Description of the task: Reprint the whole of the data exactly.
** Given data follows **
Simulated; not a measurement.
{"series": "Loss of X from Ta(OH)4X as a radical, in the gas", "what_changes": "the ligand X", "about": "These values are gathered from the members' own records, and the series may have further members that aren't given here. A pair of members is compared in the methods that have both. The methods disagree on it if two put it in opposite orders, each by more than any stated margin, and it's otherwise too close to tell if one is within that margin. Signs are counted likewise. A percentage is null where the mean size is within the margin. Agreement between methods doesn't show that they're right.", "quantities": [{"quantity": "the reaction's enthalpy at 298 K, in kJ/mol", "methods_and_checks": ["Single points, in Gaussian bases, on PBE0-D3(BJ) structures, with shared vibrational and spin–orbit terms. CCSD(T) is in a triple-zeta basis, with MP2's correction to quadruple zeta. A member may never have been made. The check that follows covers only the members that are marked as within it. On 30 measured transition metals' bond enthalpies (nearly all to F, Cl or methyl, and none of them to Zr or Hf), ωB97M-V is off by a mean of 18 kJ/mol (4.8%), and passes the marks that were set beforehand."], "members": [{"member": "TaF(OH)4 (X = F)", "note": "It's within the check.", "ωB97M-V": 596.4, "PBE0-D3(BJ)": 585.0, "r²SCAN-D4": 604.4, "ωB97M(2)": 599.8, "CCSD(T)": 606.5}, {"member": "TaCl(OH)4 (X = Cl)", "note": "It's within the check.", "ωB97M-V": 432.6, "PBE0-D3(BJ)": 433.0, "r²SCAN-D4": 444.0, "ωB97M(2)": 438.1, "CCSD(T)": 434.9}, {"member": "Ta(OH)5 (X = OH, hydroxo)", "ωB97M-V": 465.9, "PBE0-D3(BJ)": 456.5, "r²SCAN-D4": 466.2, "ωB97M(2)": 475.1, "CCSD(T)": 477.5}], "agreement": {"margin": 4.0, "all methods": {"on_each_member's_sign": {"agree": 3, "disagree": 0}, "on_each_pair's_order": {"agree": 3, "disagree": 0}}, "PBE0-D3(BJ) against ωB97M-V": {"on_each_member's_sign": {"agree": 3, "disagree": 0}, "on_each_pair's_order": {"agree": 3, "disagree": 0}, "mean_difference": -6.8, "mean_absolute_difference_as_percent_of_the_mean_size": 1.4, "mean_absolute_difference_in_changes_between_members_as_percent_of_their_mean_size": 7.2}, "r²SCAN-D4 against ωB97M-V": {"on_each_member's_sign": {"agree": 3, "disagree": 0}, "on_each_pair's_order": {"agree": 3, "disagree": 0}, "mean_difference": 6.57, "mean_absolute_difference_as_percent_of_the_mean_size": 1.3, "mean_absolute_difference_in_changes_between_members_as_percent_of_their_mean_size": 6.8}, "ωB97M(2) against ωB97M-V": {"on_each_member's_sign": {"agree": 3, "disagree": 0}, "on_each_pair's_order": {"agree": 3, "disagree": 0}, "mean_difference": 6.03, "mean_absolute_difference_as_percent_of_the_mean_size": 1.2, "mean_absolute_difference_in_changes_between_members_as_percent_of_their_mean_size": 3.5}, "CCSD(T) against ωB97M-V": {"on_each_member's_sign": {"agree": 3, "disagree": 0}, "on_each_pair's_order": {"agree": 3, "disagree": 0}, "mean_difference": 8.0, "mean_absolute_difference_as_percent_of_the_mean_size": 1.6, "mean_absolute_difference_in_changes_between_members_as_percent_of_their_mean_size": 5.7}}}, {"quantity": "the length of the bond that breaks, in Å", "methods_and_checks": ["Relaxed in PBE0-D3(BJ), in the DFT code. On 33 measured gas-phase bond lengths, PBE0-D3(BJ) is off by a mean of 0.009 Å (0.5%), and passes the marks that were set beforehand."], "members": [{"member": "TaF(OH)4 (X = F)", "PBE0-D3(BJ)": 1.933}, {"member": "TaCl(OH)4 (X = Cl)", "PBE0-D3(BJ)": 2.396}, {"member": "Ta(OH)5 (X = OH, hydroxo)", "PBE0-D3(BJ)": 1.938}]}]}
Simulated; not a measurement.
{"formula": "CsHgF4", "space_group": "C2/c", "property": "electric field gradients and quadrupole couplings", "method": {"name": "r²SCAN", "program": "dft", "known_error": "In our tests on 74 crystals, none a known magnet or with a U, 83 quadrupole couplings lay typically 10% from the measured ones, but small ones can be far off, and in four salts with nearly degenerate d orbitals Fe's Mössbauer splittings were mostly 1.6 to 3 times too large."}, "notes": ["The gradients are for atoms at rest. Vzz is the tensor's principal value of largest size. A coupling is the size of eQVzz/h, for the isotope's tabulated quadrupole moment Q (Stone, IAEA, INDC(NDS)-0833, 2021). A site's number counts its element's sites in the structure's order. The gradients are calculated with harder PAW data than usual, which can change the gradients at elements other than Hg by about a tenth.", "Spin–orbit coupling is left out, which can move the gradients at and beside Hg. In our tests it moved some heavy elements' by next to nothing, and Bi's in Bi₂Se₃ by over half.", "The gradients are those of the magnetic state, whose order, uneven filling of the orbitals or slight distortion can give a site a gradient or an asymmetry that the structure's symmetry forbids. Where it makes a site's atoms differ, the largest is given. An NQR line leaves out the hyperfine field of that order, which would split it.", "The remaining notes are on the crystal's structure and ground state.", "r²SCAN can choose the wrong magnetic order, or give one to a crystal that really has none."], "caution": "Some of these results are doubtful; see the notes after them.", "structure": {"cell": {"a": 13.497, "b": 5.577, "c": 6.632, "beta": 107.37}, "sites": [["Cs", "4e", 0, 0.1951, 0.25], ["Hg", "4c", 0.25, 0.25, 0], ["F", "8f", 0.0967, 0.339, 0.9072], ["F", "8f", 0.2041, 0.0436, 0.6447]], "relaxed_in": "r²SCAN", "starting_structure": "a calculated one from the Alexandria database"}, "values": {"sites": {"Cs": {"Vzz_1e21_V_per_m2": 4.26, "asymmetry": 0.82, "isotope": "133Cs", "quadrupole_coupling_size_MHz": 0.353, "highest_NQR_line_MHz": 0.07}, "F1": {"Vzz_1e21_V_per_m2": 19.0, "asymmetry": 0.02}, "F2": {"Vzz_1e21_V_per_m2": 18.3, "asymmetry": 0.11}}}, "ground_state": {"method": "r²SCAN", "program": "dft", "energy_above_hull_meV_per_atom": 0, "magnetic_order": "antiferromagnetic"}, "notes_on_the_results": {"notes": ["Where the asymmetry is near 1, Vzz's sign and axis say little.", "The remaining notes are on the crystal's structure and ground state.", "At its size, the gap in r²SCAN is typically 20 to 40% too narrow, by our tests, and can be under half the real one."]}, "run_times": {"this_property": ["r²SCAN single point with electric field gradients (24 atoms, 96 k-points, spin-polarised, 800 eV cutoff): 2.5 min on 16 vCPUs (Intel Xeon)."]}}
** End of Given data **
Solution for this problem:
Simulated; not a measurement.
{"series": "Loss of X from Ta(OH)4X as a radical, in the gas", "what_changes": "the ligand X", "about": "These values are gathered from the members' own records, and the series may have further members that aren't given here. A pair of members is compared in the methods that have both. The methods disagree on it if two put it in opposite orders, each by more than any stated margin, and it's otherwise too close to tell if one is within that margin. Signs are counted likewise. A percentage is null where the mean size is within the margin. Agreement between methods doesn't show that they're right.", "quantities": [{"quantity": "the reaction's enthalpy at 298 K, in kJ/mol", "methods_and_checks": ["Single points, in Gaussian bases, on PBE0-D3(BJ) structures, with shared vibrational and spin–orbit terms. CCSD(T) is in a triple-zeta basis, with MP2's correction to quadruple zeta. A member may never have been made. The check that follows covers only the members that are marked as within it. On 30 measured transition metals' bond enthalpies (nearly all to F, Cl or methyl, and none of them to Zr or Hf), ωB97M-V is off by a mean of 18 kJ/mol (4.8%), and passes the marks that were set beforehand."], "members": [{"member": "TaF(OH)4 (X = F)", "note": "It's within the check.", "ωB97M-V": 596.4, "PBE0-D3(BJ)": 585.0, "r²SCAN-D4": 604.4, "ωB97M(2)": 599.8, "CCSD(T)": 606.5}, {"member": "TaCl(OH)4 (X = Cl)", "note": "It's within the check.", "ωB97M-V": 432.6, "PBE0-D3(BJ)": 433.0, "r²SCAN-D4": 444.0, "ωB97M(2)": 438.1, "CCSD(T)": 434.9}, {"member": "Ta(OH)5 (X = OH, hydroxo)", "ωB97M-V": 465.9, "PBE0-D3(BJ)": 456.5, "r²SCAN-D4": 466.2, "ωB97M(2)": 475.1, "CCSD(T)": 477.5}], "agreement": {"margin": 4.0, "all methods": {"on_each_member's_sign": {"agree": 3, "disagree": 0}, "on_each_pair's_order": {"agree": 3, "disagree": 0}}, "PBE0-D3(BJ) against ωB97M-V": {"on_each_member's_sign": {"agree": 3, "disagree": 0}, "on_each_pair's_order": {"agree": 3, "disagree": 0}, "mean_difference": -6.8, "mean_absolute_difference_as_percent_of_the_mean_size": 1.4, "mean_absolute_difference_in_changes_between_members_as_percent_of_their_mean_size": 7.2}, "r²SCAN-D4 against ωB97M-V": {"on_each_member's_sign": {"agree": 3, "disagree": 0}, "on_each_pair's_order": {"agree": 3, "disagree": 0}, "mean_difference": 6.57, "mean_absolute_difference_as_percent_of_the_mean_size": 1.3, "mean_absolute_difference_in_changes_between_members_as_percent_of_their_mean_size": 6.8}, "ωB97M(2) against ωB97M-V": {"on_each_member's_sign": {"agree": 3, "disagree": 0}, "on_each_pair's_order": {"agree": 3, "disagree": 0}, "mean_difference": 6.03, "mean_absolute_difference_as_percent_of_the_mean_size": 1.2, "mean_absolute_difference_in_changes_between_members_as_percent_of_their_mean_size": 3.5}, "CCSD(T) against ωB97M-V": {"on_each_member's_sign": {"agree": 3, "disagree": 0}, "on_each_pair's_order": {"agree": 3, "disagree": 0}, "mean_difference": 8.0, "mean_absolute_difference_as_percent_of_the_mean_size": 1.6, "mean_absolute_difference_in_changes_between_members_as_percent_of_their_mean_size": 5.7}}}, {"quantity": "the length of the bond that breaks, in Å", "methods_and_checks": ["Relaxed in PBE0-D3(BJ), in the DFT code. On 33 measured gas-phase bond lengths, PBE0-D3(BJ) is off by a mean of 0.009 Å (0.5%), and passes the marks that were set beforehand."], "members": [{"member": "TaF(OH)4 (X = F)", "PBE0-D3(BJ)": 1.933}, {"member": "TaCl(OH)4 (X = Cl)", "PBE0-D3(BJ)": 2.396}, {"member": "Ta(OH)5 (X = OH, hydroxo)", "PBE0-D3(BJ)": 1.938}]}]}
Simulated; not a measurement.
{"formula": "CsHgF4", "space_group": "C2/c", "property": "electric field gradients and quadrupole couplings", "method": {"name": "r²SCAN", "program": "dft", "known_error": "In our tests on 74 crystals, none a known magnet or with a U, 83 quadrupole couplings lay typically 10% from the measured ones, but small ones can be far off, and in four salts with nearly degenerate d orbitals Fe's Mössbauer splittings were mostly 1.6 to 3 times too large."}, "notes": ["The gradients are for atoms at rest. Vzz is the tensor's principal value of largest size. A coupling is the size of eQVzz/h, for the isotope's tabulated quadrupole moment Q (Stone, IAEA, INDC(NDS)-0833, 2021). A site's number counts its element's sites in the structure's order. The gradients are calculated with harder PAW data than usual, which can change the gradients at elements other than Hg by about a tenth.", "Spin–orbit coupling is left out, which can move the gradients at and beside Hg. In our tests it moved some heavy elements' by next to nothing, and Bi's in Bi₂Se₃ by over half.", "The gradients are those of the magnetic state, whose order, uneven filling of the orbitals or slight distortion can give a site a gradient or an asymmetry that the structure's symmetry forbids. Where it makes a site's atoms differ, the largest is given. An NQR line leaves out the hyperfine field of that order, which would split it.", "The remaining notes are on the crystal's structure and ground state.", "r²SCAN can choose the wrong magnetic order, or give one to a crystal that really has none."], "caution": "Some of these results are doubtful; see the notes after them.", "structure": {"cell": {"a": 13.497, "b": 5.577, "c": 6.632, "beta": 107.37}, "sites": [["Cs", "4e", 0, 0.1951, 0.25], ["Hg", "4c", 0.25, 0.25, 0], ["F", "8f", 0.0967, 0.339, 0.9072], ["F", "8f", 0.2041, 0.0436, 0.6447]], "relaxed_in": "r²SCAN", "starting_structure": "a calculated one from the Alexandria database"}, "values": {"sites": {"Cs": {"Vzz_1e21_V_per_m2": 4.26, "asymmetry": 0.82, "isotope": "133Cs", "quadrupole_coupling_size_MHz": 0.353, "highest_NQR_line_MHz": 0.07}, "F1": {"Vzz_1e21_V_per_m2": 19.0, "asymmetry": 0.02}, "F2": {"Vzz_1e21_V_per_m2": 18.3, "asymmetry": 0.11}}}, "ground_state": {"method": "r²SCAN", "program": "dft", "energy_above_hull_meV_per_atom": 0, "magnetic_order": "antiferromagnetic"}, "notes_on_the_results": {"notes": ["Where the asymmetry is near 1, Vzz's sign and axis say little.", "The remaining notes are on the crystal's structure and ground state.", "At its size, the gap in r²SCAN is typically 20 to 40% too narrow, by our tests, and can be under half the real one."]}, "run_times": {"this_property": ["r²SCAN single point with electric field gradients (24 atoms, 96 k-points, spin-polarised, 800 eV cutoff): 2.5 min on 16 vCPUs (Intel Xeon)."]}}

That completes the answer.